Guest Post by Dean Burgess from Excitepreneur.net

Have you heard of the sharing economy? While the term is still fairly new and many people are still unfamiliar with it, the sharing economy is poised to change the workforce as we know it. The sharing economy is on the news each day, and you might already be participating in it without even realizing it. For instance, if you’ve ever worked on a side project for a client or if you’ve ever used AirBNB, congratulations: You’ve participated in the sharing economy.

The sharing economy is defined by Forbes as jobs that take advantage of shared services and collaboration. This might include ridesharing (think: Lyft and Uber), renting your home on AirBNB, or freelancers and entrepreneurs who share office space in a coworking environment. Despite its title, the sharing economy doesn’t negate monetary exchange. In fact, many people are making hundreds or even thousands of dollars per month from the sharing economy. It can be a great way to boost your income, earn some quick cash, or even quit your day job and start your own business.

If you’re thinking of starting a small business or entering the sharing economy yourself, you’re in the right place. Here are some of our favorite tips for how to make the transition into entrepreneurship:

 

Becoming an Entrepreneur

Before you dive right into business ownership, it’s important to understand your strengths before taking on such a commitment. How can you tell if you’re ready for entrepreneurship? Gauge your work ethic and your personality traits. Typical big boss characteristics include self-discipline, tenacity, an eagerness to improve, and being a natural risk-taker — just a few of the signs you were born to run your own business. If you find yourself nodding in agreement, then keep reading for some advice on how to get the ball rolling.

 

Making the Transition

When determining what type of career you’d like, it’s important to ask yourself a few questions. What work do you enjoy? What draws you to this type of collaborative entrepreneurship? Do you want to leave the office environment and work from home? Do you crave the freedom to choose your own hours while doing work you love? Once you’ve pinpointed your end goal, you can start small.
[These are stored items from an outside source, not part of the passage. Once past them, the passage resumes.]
Relaxed structures: NaRhO2

In NaRhO2, every Rh atom was replaced by Co or In. Each began in the structure of NaRhO2, and the atoms and the lattice relaxed within its symmetry.

NaRhO2 (R-3m), relaxed in LDA (VASP):
{"group": "R-3m", "cell": {"a": 3.095, "c": 14.912}, "sites": [["Na", "3a", 0, 0, 0], ["O", "6c", 0, 0, 0.2329], ["Rh", "3b", 0, 0, 0.5]]}

NaInO2 (R-3m), relaxed in LDA (VASP):
{"group": "R-3m", "cell": {"a": 3.213, "c": 16.048}, "sites": [["In", "3b", 0, 0, 0.5], ["Na", "3a", 0, 0, 0], ["O", "6c", 0, 0, 0.2391]]}

Relaxed structures: R-3m AgInO2(01-12) on Fm-3m CsH(100)

2 cells of AgInO2(01-12) on 2 of CsH(100), with [01-1-1] along [001]; the film is strained by −3.6% and −4.1% in the plane and +4.7% along its normal. The learned potential PET-MAD placed the film on the substrate, for up to three pairs of terminations. DFT then relaxed up to 6 Å on each side of the interface, with the rest of the substrate held and the rest of the film rigid, and the same atoms of each slab alone.

The interface (18 Ag, 12 Cs, 12 H, 18 In and 36 O atoms), relaxed in r2SCAN+rVV10:
96
Lattice="4.4652 4.4652 0 -4.4652 4.4652 0 0 0 56" pbc="T T F"
Cs -2.233 6.696 6.706
Cs 2.232 6.696 6.706
H -0.005 4.459 6.771
H -0.005 8.924 6.771
H 2.224 2.231 9.847
H 2.224 6.696 9.847
Cs -4.454 4.474 9.86
Cs 0.012 4.474 9.86
H 0 0 13.026
Cs -2.233 2.233 13.026
Cs 2.233 2.233 13.026
H 0 4.465 13.026
Cs 0 0 16.183
H -2.233 2.233 16.183
H 2.233 2.233 16.183
Cs 0 4.465 16.183
H 0.07 0.103 19.337
Cs 2.27 2.331 19.311
Cs 2.141 6.638 19.336
H -0.124 4.41 19.379
H 2.488 2.685 22.192
Cs 0.241 0.408 22.602
Cs -0.162 4.482 22.93
H 1.772 6.437 23.928
O -0.068 2.325 25.076
O -2.34 4.597 25.076
In -2.135 2.53 25.63
In 0.302 0.502 26.027
Ag 1.267 3.607 26.067
Ag -1.058 5.933 26.063
O 2.682 5.046 26.583
O 0.38 7.348 26.582
O -1.598 3.069 27.841
O 0.679 0.88 28.06
Ag -0.248 4.419 28.648
In 3.107 5.581 28.675
In 0.914 7.773 28.675
Ag 2.027 2.227 28.792
O 3.396 3.597 29.423
O 1.116 5.782 29.421
O -0.859 1.583 30.794
O -3.092 3.815 30.794
Ag 0.495 2.916 31.491
In 3.841 4.034 31.494
Ag -1.738 5.148 31.491
In 1.608 6.266 31.494
O 1.842 4.253 32.194
O -0.39 6.486 32.194
O 4.169 4.379 33.638
O 1.937 6.611 33.638
Ag 1.058 1.247 34.336
Ag -1.175 3.479 34.336
In 2.171 4.597 34.338
In -0.061 6.83 34.338
O 2.406 2.584 35.038
O 0.173 4.816 35.038
O 2.5 4.942 36.483
O 0.267 7.175 36.483
Ag -0.611 1.81 37.18
In 2.735 2.928 37.183
Ag -2.844 4.043 37.18
In 0.502 5.16 37.183
O 0.736 3.147 37.883
O -1.496 5.38 37.883
O 3.063 3.273 39.327
O 0.831 5.505 39.327
Ag -0.048 0.141 40.025
Ag -2.281 2.373 40.025
In 1.066 3.491 40.027
In -1.167 5.724 40.027
O 1.3 1.478 40.727
O -0.933 3.71 40.727
O 1.394 3.836 42.171
O -0.839 6.069 42.171
In 1.629 1.822 42.871
In -0.604 4.054 42.871
Ag 2.748 5.169 42.869
Ag 0.515 7.402 42.869
O -0.37 2.041 43.571
O -2.602 4.274 43.571
O 2.103 2.29 44.935
O -0.129 4.522 44.935
Ag 3.477 3.658 45.619
Ag 1.244 5.89 45.619
In 0.132 2.55 45.701
In -2.1 4.782 45.701
O 0.36 0.545 46.378
O -1.873 2.777 46.378
O 0.567 2.985 47.837
O -1.666 5.218 47.837
Ag 1.978 4.398 48.433
Ag -0.254 6.63 48.433
In 0.724 0.908 48.482
In -1.509 3.14 48.482
O -1.144 1.273 49.283
O -3.377 3.505 49.283

The strained slab of R-3m AgInO2(01-12) alone (18 Ag, 18 In and 36 O atoms), relaxed in r2SCAN+rVV10:
72
Lattice="4.4652 4.4652 0 -4.4652 4.4652 0 0 0 38.4" pbc="T T F"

If you want to be a designer, start by Googling some online coding courses. Find something you like and purchase a class on Udemy. When you feel competent, start by freelancing or doing some work on the side as you work your way toward doing it fulltime.

 

Growing Your Business

As you grow your business, you’ll want to have a business plan and some action steps for success. You might consider working with a business mentor if you’re new to entrepreneurship. They can help you create a structured plan and hold you accountable.

An important aspect of business ownership is sales and marketing. You’ll need to have a marketing plan and a sales funnel in place to help you reach prospective clients—and convert them into paid customers. If this sounds intimidating at first, this article by Entrepreneur.com provides a plethora of advice.

 

A Common Mistake to Avoid

When growing a business, mistakes are inevitable and are often a great learning opportunity. However, you should try to avoid being everything to everyone. Have boundaries and stay focused on your target market and the skills you do best. It might sound counterintuitive but sometimes, saying no actually helps you manage time and sets you up for long-term success.